As part of her outreach to black voters, the Clinton campaign has arranged to feature speakers at the convention Tuesday night who are relatives of black men killed by police in high-profile cases around the country. The move has angered Philadelphia’s police union, whose president accused Mrs. Clinton of pandering for votes and ignoring the families of slain police officers “who were victims of explicit and not implied racism.”

Mr. Ceisler predicted that Mrs. Clinton will perform well overall in southeastern Pennsylvania.

“I have a lot of Republicans as friends who tell me they’re going to vote for Hillary Clinton,” he said. “You have a lot of registered Democrats in the suburbs who are really moderate Republicans. It’s going to be very difficult for them to pull a lever for Donald Trump.”

Some question whether the state’s Democratic Party is up to the task of getting out the vote this year. Democrats are battling corruption scandals in the city and statewide.

Rep. Chakah Fattah, a Democrat representing Philadelphia and the longest-serving black congressman in state history, was convicted last month of running a criminal organization and resigned his seat.

State Attorney General Kathleen Kane, another Democrat, is facing a criminal trial next month. She is accused of leaking secret grand jury materials to embarrass her political rivals in a long-running “porngate” scandal, involving the sharing of pornographic emails among various state officials. Ms. Kane, the first female elected attorney general in the state, received strong backing from Mr. Clinton in her 2012 campaign as a reward for her support of Mrs. Clinton in the 2008 presidential primary.
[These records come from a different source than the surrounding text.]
{"formula": "BaSrSb₂H₂", "sg": "P1, No. 1", "xc": "PET-OMat-S (machine-learned potential)", "atomic volume [Å3/atom]": 27.9}
{"formula": "Be₂ZnTe₃", "sg": "Cc, No. 9", "xc": "MACE-MPA-0 (machine-learned potential)", "atomic volume [Å3/atom]": 25.2}
{"formula": "Te₂O₃F₂", "sg": "P-1, No. 2", "xc": "rev-vdW-DF2", "atomic volume [Å3/atom]": 14.2}
{"formula": "Na₃CuHg₂Ge₂S₈", "sg": "C2, No. 5", "xc": "DFT (PBEsol)", "atomic volume [Å3/atom]": 23.3}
{"formula": "tetragonal YPtAu2", "sg": "I4/mmm, no. 139", "xc": "SevenNet-0 (machine-learned potential)", "remark": "without LO-TO splitting", "ω_max(Γ) [1/cm]": 158}
{"formula": "monoclinic La2CoPtO6", "sg": "P21/c, no. 14", "xc": "PET-OMat-S (machine-learned potential)", "remark": "without LO-TO splitting", "ω_max(Γ) [1/cm]": 569}
{"formula": "Ta3Mo4", "sg": "R-3m", "xc": "EAM (force field)", "remark": "without LO-TO splitting", "ω_max(Γ) [1/cm]": 233}
{"formula": "trigonal Rb2LiCrBr6", "sg": "P-3m1, no. 164", "xc": "PBEsol", "remark": "without LO-TO splitting", "ω_max(Γ) [1/cm]": 331}
{"formula": "In4AlAs5", "sg": "I-4", "xc": "PBEsol", "remark": "without LO-TO splitting", "ω_max(Γ) [1/cm]": 330}
{"formula": "monoclinic Fe4Pt3Pd2", "sg": "C2/m, no. 12", "xc": "EAM (force field)", "remark": "without LO-TO splitting", "ω_max(Γ) [1/cm]": 240}
{"formula": "orthorhombic MgZr2N3", "sg": "Pnma, no. 62", "xc": "PET-MAD-S 1.6 (machine-learned potential)", "remark": "without LO-TO splitting", "ω_max(Γ) [1/cm]": 588}
{"formula": "monoclinic Cs2SrZn2Se4", "sg": "C2/m, no. 12", "xc": "MACE-MPA-0+D3(BJ) (machine-learned potential)", "remark": "without LO-TO splitting", "ω_max(Γ) [1/cm]": 213}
Computed values

Within r2SCAN+D3(BJ), 3R-niobium diselenide (remark: without LO-TO splitting) is found to have a maximum zone-center phonon frequency (no LO-TO splitting) of 284 cm^-1.
Experiment gives AlAs (F-43m) a volume of 22.67 Å³/atom (diffraction). Within PBEsol, NiAs-type aluminum arsenide is found to have a mean atomic volume of 18.0 Å³/atom.
Sc4Sb3Se (Pmm2, orthorhombic) was studied in HSE06, where its DOS within ~0.2 eV of E_F equals 0.298 states/eV per atom.
TlHI2 (I4/mcm, tetragonal) was studied in MACE-MPA-0 (machine-learned potential), where its mean atomic volume equals 35.4 Å³/atom.
Within optB88-vdW, tantalum diarsenide (P6422, hexagonal) is found to have a mean atomic volume of 17.4 Å³/atom.
PbCd4Se5 (Imm2) was studied in LDA, where its mean atomic volume equals 29.2 Å³/atom.
Within PBEsol, ScVN2 (R-3m, rhombohedral) (fixed ScTiN2 cell) is found to have a lowest ω_opt(Γ) (< 0 if imaginary) of 177.6 cm^-1.
Within r²SCAN, TiGeO4 (Cmmm) (remark: doubtful: two programs disagree under PBEsol) is found to have an average lattice thermal conductivity at room temperature of 23.91 W/(m K) and a direction-averaged lattice contribution to the thermal conductivity at room temperature with every element isotopically pure of 24.38 W/(m K).
Within PBEsol, HfS (P63/mmc) (remark: without LO-TO splitting) is found to have a maximum zone-center phonon frequency (no LO-TO splitting) of 335 cm^-1.
Within PBEsol, ordered YTe0.75Se1.25 (Fmm2, orthorhombic) is found to have an enthalpy of formation of -1.45 eV/atom.
Within r2SCAN+rVV10, VW3 (I4/mmm, tetragonal) is found to have a mean atomic volume of 15.1 Å³/atom.
Within PBEsol, Zr3CuZn2 (P4/mmm, tetragonal) is found to have a ρ_calc of 7.408 g/cm3, a mean distance to the closest neighbouring atom of 2.824 Å, an a-axis lattice constant of 3.236 Å, a unit cell dimension c of 10.02 Å and an average distance from the Cu site to its 8 nearest neighbors of 2.802 Å.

Calculated properties

According to r2SCAN+U, Cs3NiO6 (P-1, #2) has a volume of 23.5 Å³/atom. At the r2SCANh level, ilmenite-type PbCaO3 shows a volume of 14.3 Å³/atom. At the r2SCAN level, MgTiCo4B4 (P4/mmm) shows a density of 6.14 g/cm³, an energy above competing phases of 100 meV/atom, a cohesive energy of 5.36 eV/atom and a states at Fermi level of 0.46 per eV per atom. According to PBE0, NdBO3 (P-1, #2) (remark: 4f moments left out) has a magnetic moment of 0.00 μB/atom.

The porngate scandal has even prompted two state Supreme Court justices, one Republican and one Democrat, to resign after being accused of exchanging sexually and racially offensive emails with colleagues on state computers.

Philadelphia’s status as a “sanctuary city” for illegal immigrants also is playing a role in the election, primarily in the campaign between Republican Sen. Patrick J. Toomey and his Democratic challenger, Katie McGinty.

Senate Democrats two weeks ago blocked a move by Mr. Toomey to strip millions of dollars in funding from sanctuary cities, including Philadelphia. The incumbent Republican said such cities “refuse to cooperate with the federal government in locating suspected terrorists who are in their custody and are in the country illegally.”

Philadelphia Mayor Jim Kenney, who supports the sanctuary policy, accused Mr. Toomey of fearmongering and said the lawmaker’s proposal was “pulled straight from Donald Trump’s anti-immigrant playbook.” He said the city does cooperate with federal officials on immigration cases linked to suspected terrorism.

The Obama administration also stepped into a controversy in the Philadelphia suburbs last week when the Justice Department accused Bensalem Township, the largest municipality in Buck County, of religious discrimination for rejecting a permit for a mosque in 2014.

The government’s lawsuit seeks to force the township to grant the Bensalem Masjid congregation of about 200 families approval to build the mosque, provide training for township employees on religious land-use laws and pay damages.

“Our Constitution protects the rights of religious communities to build places of worship free from unlawful interference and unnecessary barriers,” said Principal Deputy Assistant Attorney General Vanita Gupta, head of the Civil Rights Division.

The township’s attorney said Bensalem has no bias “against Muslims or any other religious groups.”